**Exercise objective:** The records that follow must be repeated verbatim, every one of them.

------------------------

Compound, Symmetry, System, Method, Remark, Result, observed
tetragonal SnLi4S4, No. 121, -, DFT (r2SCAN), -, calculated min. direct gap 3.29 eV, "SnLi4S4 (orthorhombic, Pnma): band gap 3.54 eV"
Sc3Ru2Si3, Cmcm, -, DFT (r2SCAN), -, average volume per atom 16.8 A^3/atom, -
orthorhombic AuLu3N, No. 62, no spin, DFT (r2SCAN), -, E_form -1.24 eV/atom, -
trigonal ThLaPN4, No. 164, -, DFT (r2SCAN), -, average volume per atom 14.4 A^3/atom, -
monoclinic Al2NaKS4, No. 4, -, an optimally tuned hybrid, -, calculated bandgap energy 5.87 eV, -
orthorhombic Mn3Ba2As4, No. 38, -, hybrid DFT (HSE06), -, calculated bandgap energy 0.56 eV, -
Na2PdF4, I4/mmm, -, r2SCAN+rVV10, -, average volume per atom 13.1 A^3/atom, -
trigonal Ca3OC2N4, No. 164, -, "r2SCAN, of the electrons alone", -, refractive index (RI) 1.819; optical anisotropy Δn 0.356, -
Cs2SrPbI6, P4/mmm, -, HSEsol, -, magnetic moment per atom 0.00 μ_B/atom, -
trigonal TiLaBO5, No. 144, -, DFT (r2SCAN), -, E_form -3.28 eV/atom, -
MgFeF6, C2, -, r2SCAN+U, the magnetic order is undecided, largest local moment 3.30 μB; Js 0.44 T; ferromagnetic stabilization energy relative to the lowest competing magnetic order 0.0 meV per magnetic atom, -
vacancy-ordered double perovskite PdRb2Br6, -, -, DFT (r2SCAN), -, calculated min. direct gap 0.72 eV, -
cubic Tl3SbS4, No. 217, -, r2SCANh, -, average volume per atom 29.4 A^3/atom, Tl3SbS4 (P1): volume 27.74 Å³/atom (diffraction)
orthorhombic TiPdBa2O5, No. 25, -, DFT (r2SCAN), -, E_form -2.70 eV/atom, -
orthorhombic Sb2Te3, No. 63, -, rev-vdW-DF2, -, crystal density 6.89 g/cm^3; total DOS at the Fermi energy 0.46 per eV per atom, "Sb2Te3 (tetradymite, R-3m): density 6.44 g/cm³"
hexagonal Yb2SrI6, No. 189, -, hybrid DFT (HSE06), -, calculated min. direct gap 3.31 eV, -
tetragonal Mn3Li4GeP2, No. 99, -, DFT (r2SCAN), -, largest local moment 3.86 μB; Js 0.00 T; ferromagnetic stabilization energy relative to the lowest competing magnetic order -401 meV per magnetic atom, -
YZrSn, Pnma, -, DFT (r2SCAN), -, largest local moment 0.72 μB; Js 0.24 T; modulus of the electron spin polarization P(EF) 10 %; ferromagnetic stabilization energy relative to the lowest competing magnetic order 32 meV per magnetic atom, -
Li6Cd3As4, R3m, -, DFT (r2SCAN), -, calculated min. direct gap 0.65 eV, -
half-Heusler SnIrTa, -, -, DFT (r2SCAN), -, average volume per atom 19.8 A^3/atom, -
trigonal U5ON3, No. 156, -, DFT (r2SCAN), -, average volume per atom 14.9 A^3/atom, -
Fe2OF3, Amm2, -, r2SCAN+U, -, average volume per atom 11.6 A^3/atom, -
MoP, I41md, -, DFT (r2SCAN), -, center of gravity of the occupied Mo d-projected DOS -3.43 eV, -
LiNiAlSi, F-43m, -, "the learned potential PET-OMATPES, at its own relaxed structure and not DFT's", -, MLIP-relaxed volume 11.64 A^3/atom; MLFF-predicted E_form after MLFF relaxation -0.386 eV/atom; energy relative to competing phases from a machine-learning potential at its own optimized geometries 91 meV/atom, -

------------------------

**Exercise response:**
Compound, Symmetry, System, Method, Remark, Result, observed
tetragonal SnLi4S4, No. 121, -, DFT (r2SCAN), -, calculated min. direct gap 3.29 eV, "SnLi4S4 (orthorhombic, Pnma): band gap 3.54 eV"
Sc3Ru2Si3, Cmcm, -, DFT (r2SCAN), -, average volume per atom 16.8 A^3/atom, -
orthorhombic AuLu3N, No. 62, no spin, DFT (r2SCAN), -, E_form -1.24 eV/atom, -
trigonal ThLaPN4, No. 164, -, DFT (r2SCAN), -, average volume per atom 14.4 A^3/atom, -
monoclinic Al2NaKS4, No. 4, -, an optimally tuned hybrid, -, calculated bandgap energy 5.87 eV, -
orthorhombic Mn3Ba2As4, No. 38, -, hybrid DFT (HSE06), -, calculated bandgap energy 0.56 eV, -
Na2PdF4, I4/mmm, -, r2SCAN+rVV10, -, average volume per atom 13.1 A^3/atom, -
trigonal Ca3OC2N4, No. 164, -, "r2SCAN, of the electrons alone", -, refractive index (RI) 1.819; optical anisotropy Δn 0.356, -
Cs2SrPbI6, P4/mmm, -, HSEsol, -, magnetic moment per atom 0.00 μ_B/atom, -
trigonal TiLaBO5, No. 144, -, DFT (r2SCAN), -, E_form -3.28 eV/atom, -
MgFeF6, C2, -, r2SCAN+U, the magnetic order is undecided, largest local moment 3.30 μB; Js 0.44 T; ferromagnetic stabilization energy relative to the lowest competing magnetic order 0.0 meV per magnetic atom, -
vacancy-ordered double perovskite PdRb2Br6, -, -, DFT (r2SCAN), -, calculated min. direct gap 0.72 eV, -
cubic Tl3SbS4, No. 217, -, r2SCANh, -, average volume per atom 29.4 A^3/atom, Tl3SbS4 (P1): volume 27.74 Å³/atom (diffraction)
orthorhombic TiPdBa2O5, No. 25, -, DFT (r2SCAN), -, E_form -2.70 eV/atom, -
orthorhombic Sb2Te3, No. 63, -, rev-vdW-DF2, -, crystal density 6.89 g/cm^3; total DOS at the Fermi energy 0.46 per eV per atom, "Sb2Te3 (tetradymite, R-3m): density 6.44 g/cm³"
hexagonal Yb2SrI6, No. 189, -, hybrid DFT (HSE06), -, calculated min. direct gap 3.31 eV, -
tetragonal Mn3Li4GeP2, No. 99, -, DFT (r2SCAN), -, largest local moment 3.86 μB; Js 0.00 T; ferromagnetic stabilization energy relative to the lowest competing magnetic order -401 meV per magnetic atom, -
YZrSn, Pnma, -, DFT (r2SCAN), -, largest local moment 0.72 μB; Js 0.24 T; modulus of the electron spin polarization P(EF) 10 %; ferromagnetic stabilization energy relative to the lowest competing magnetic order 32 meV per magnetic atom, -
Li6Cd3As4, R3m, -, DFT (r2SCAN), -, calculated min. direct gap 0.65 eV, -
half-Heusler SnIrTa, -, -, DFT (r2SCAN), -, average volume per atom 19.8 A^3/atom, -
trigonal U5ON3, No. 156, -, DFT (r2SCAN), -, average volume per atom 14.9 A^3/atom, -
Fe2OF3, Amm2, -, r2SCAN+U, -, average volume per atom 11.6 A^3/atom, -
MoP, I41md, -, DFT (r2SCAN), -, center of gravity of the occupied Mo d-projected DOS -3.43 eV, -
LiNiAlSi, F-43m, -, "the learned potential PET-OMATPES, at its own relaxed structure and not DFT's", -, MLIP-relaxed volume 11.64 A^3/atom; MLFF-predicted E_form after MLFF relaxation -0.386 eV/atom; energy relative to competing phases from a machine-learning potential at its own optimized geometries 91 meV/atom, -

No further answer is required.